Would we be led to believe that the world's greatest search engine with the best search relevance bar none can't tell that the link and comments about Viagra don't match the content of the blog post and can't automatically discount those links without a "rel=nofollow"?

Apparently not, and here comes "rel=nofollow" and all the FUD and fear mongering about who you link to, who you can sell links or legitimate ads to, and whether or not you can pass link juice or not without the risk being penalized if you don't bend to the will of the same company that ironically makes their billions selling paid links.

Does anyone besides me smell a hand job penalty for paid links?

If Google can't tell that the Viagra ad was off topic on Granny's Crochet blog then how are they detecting paid links?

With all that said I think "rel=nofollow" at a minimum is a good idea just to automatically discount random links from random people posting on blogs, forums and wikis just to take the possible SEO reward out spam. However, that won't stop the spam because the same stupid people that open those emails and go to those websites will still click the links in the spam posts as well so the direct traffic will still be a big enough incentive to continue spamming websites. The only upside is it thwarts their efforts to gain rank in the search engines.

However, if Google's relevance detection, especially with off topic links was really that good, the spam posts never would've been a problem in the first place.

Does anyone smell a rat?

Unfortunately the rat I smell is mixed content sites such as many news sites, forums and blogs with random topics per page that probably caused too many false positives for an algorithm to automatically discard what would appear to be off topic links.

Therefore, the algorithm probably failed and here we are scared into policing ourselves with "rel=nofollow" and every now and then someone caught selling a paid link or something is thrown on the sacrificial altar just to stir some high profile FUD and keep everyone in line.

That's my theory, what do you think?

3 comments:

Da Scritch said...

I use rel="nofollow" because some of my links should not be referenced. By example, in my blog, you have lots of rss feeds, mainly comments (by post, by category). I don't want them archived, because not every browser knows how to deal with rss.

But also because rss is absolutely not relevant in this case : comment are out of their context, and visitors are losing interactive experience with my site.

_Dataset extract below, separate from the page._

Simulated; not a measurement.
{"formula": "Sr5TaN5", "space_group": "Pbcm", "property": "spin–orbit splittings at the band edges", "method": {"name": "r²SCAN with spin–orbit coupling", "program": "dft", "known_error": "In our tests on 11 semiconductors with no atom heavier than tellurium, r²SCAN's split-off energies were typically 5% under the measured ones (in Carrier and Wei, arXiv:cond-mat/0403409), while its gaps are usually too narrow, and its spin splittings have had only one test against measurement (Sakano et al., arXiv:1205.3005)."}, "notes": ["The bands, and so the gap, were made self-consistent with spin–orbit coupling, with no atom moved.", "The crystal has an inversion, which with time reversal keeps every level twofold, so no band's spins are split.", "Coordinates of k are in the reciprocal axes of the conventional cell.", "The remaining notes are on the crystal's structure and ground state.", "The gap in r²SCAN is typically 20 to 30% too narrow, by our tests."], "structure": {"cell": {"a": 6.455, "b": 17.897, "c": 7.287}, "sites": [["Sr", "4c", 0.0408, 0.25, 0], ["Sr", "4d", 0.1864, 0.0802, 0.25], ["Sr", "4d", 0.4955, 0.7346, 0.25], ["Sr", "8e", 0.2902, 0.5751, 0.0066], ["Ta", "4d", 0.2791, 0.4068, 0.25], ["N", "4d", 0.0021, 0.9484, 0.25], ["N", "4d", 0.1427, 0.676, 0.25], ["N", "4d", 0.4751, 0.4889, 0.25], ["N", "8e", 0.3517, 0.1539, 0.5321]], "relaxed_in": "r²SCAN", "starting_structure": "a guess, made by putting other elements into another crystal's structure, and relaxing or resizing it with learned potentials"}, "values": {"r²SCAN_gap_without_the_coupling_eV": 1.51, "r²SCAN_gap_with_the_coupling_eV": 1.51, "valence_top_at": "zone-boundary point k = (0.5, 0, 0)", "conduction_bottom_at": "Γ", "valence_spin_splitting_meV": 0, "valence_spin_splitting_coefficient_α_eV_Å": 0, "conduction_spin_splitting_meV": 0, "conduction_spin_splitting_coefficient_α_eV_Å": 0}, "ground_state": {"method": "r²SCAN", "program": "dft", "energy_above_hull_meV_per_atom": 0, "magnetic_order": "none"}, "notes_on_the_results": {"notes": ["Without the coupling, neither edge is a threefold level that lies clear of the other bands, so no split-off energy is given."]}, "run_times": {"this_property": ["r²SCAN+SOC single point with band energies (44 atoms, 12 k-points, with a search for the band edges over many further k-points): 43 s on 16 vCPUs (AMD EPYC)."]}}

rel="nofollow" was an idea to stop spam-comments, it worked halfway... but it is also very useful in numerous ways, and, IMHO, this is a perfect testcase : links that should be seen out of their context.

IncrediBILL said...

Of course there are other valid uses for rel=nofollow but that's not what it was intended for initially.

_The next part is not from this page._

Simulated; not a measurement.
{"formula": "La7MnCl12", "space_group": "R-3", "property": "a calculation that gave no result", "of": {"calculation": "a fit to the energies of spin orders", "settings": {"transition": "Néel"}}, "method": {"name": "a fit to the energies of spin orders, for the crystal as relaxed in r²SCAN+rVV10", "program": "The DFT code for the ground state"}, "notes": ["The remaining notes are on the crystal's structure and ground state.", "Without a U, the gap in r²SCAN+rVV10 of a compound with moments on an open d shell can be several times too narrow.", "r²SCAN+rVV10 can choose the wrong magnetic order, or give one to a crystal that really has none."], "structure": {"cell": {"a": 14.817, "c": 10.129}, "sites": [["La", "3a", 0, 0, 0], ["La", "18f", 0.036, 0.1663, 0.3446], ["Mn", "3b", 0, 0, 0.5], ["Cl", "18f", 0.0233, 0.5746, 0.1635], ["Cl", "18f", 0.0405, 0.1756, 0.8432]], "relaxed_in": "r²SCAN+rVV10", "starting_structure": "a calculated one from the Alexandria database"}, "ground_state": {"method": "r²SCAN+rVV10", "program": "dft", "energy_above_hull_meV_per_atom": 95, "magnetic_order": "antiferromagnetic", "kind_of_order_is_decided_in_this_method": false}, "notes_on_the_results": {"notes": ["The calculation in r²SCAN+rVV10 gave no ordering temperature. The couplings were to be fitted to the energies of collinear orders. 6 runs were made, in cells of up to 40 atoms, of which 6 are left out, for moments that changed their sizes or directions. That leaves too few to fix the couplings, so there are no values. Spins that turn over or change size with their order don't follow a Heisenberg model."]}, "run_times": {"this_calculation": ["r²SCAN+rVV10 single point, 6 runs (40 atoms, spin-polarised): from 24 s (3×3×3 k-mesh) to 60 s (18 k-points) on 16 vCPUs (Intel Xeon), summing to 4.5 min."]}}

Like you said, it was an idea to stop spam but if you understand my point Google should've already been able to discount those links because they weren't relevant.

Da Scritch said...

OMFG ! http://help.yahoo.com/l/us/yahoo/search/webcrawler/slurp-12.html Yahoo spiders (and probably other ones) are crawling those links, and parsing them. The rel="nofollow" is just taken for not modifing the ranking value of the target link for this specific link.
(and so IMHO, is useless)

So I'll have to write a special rule in my robots.txt.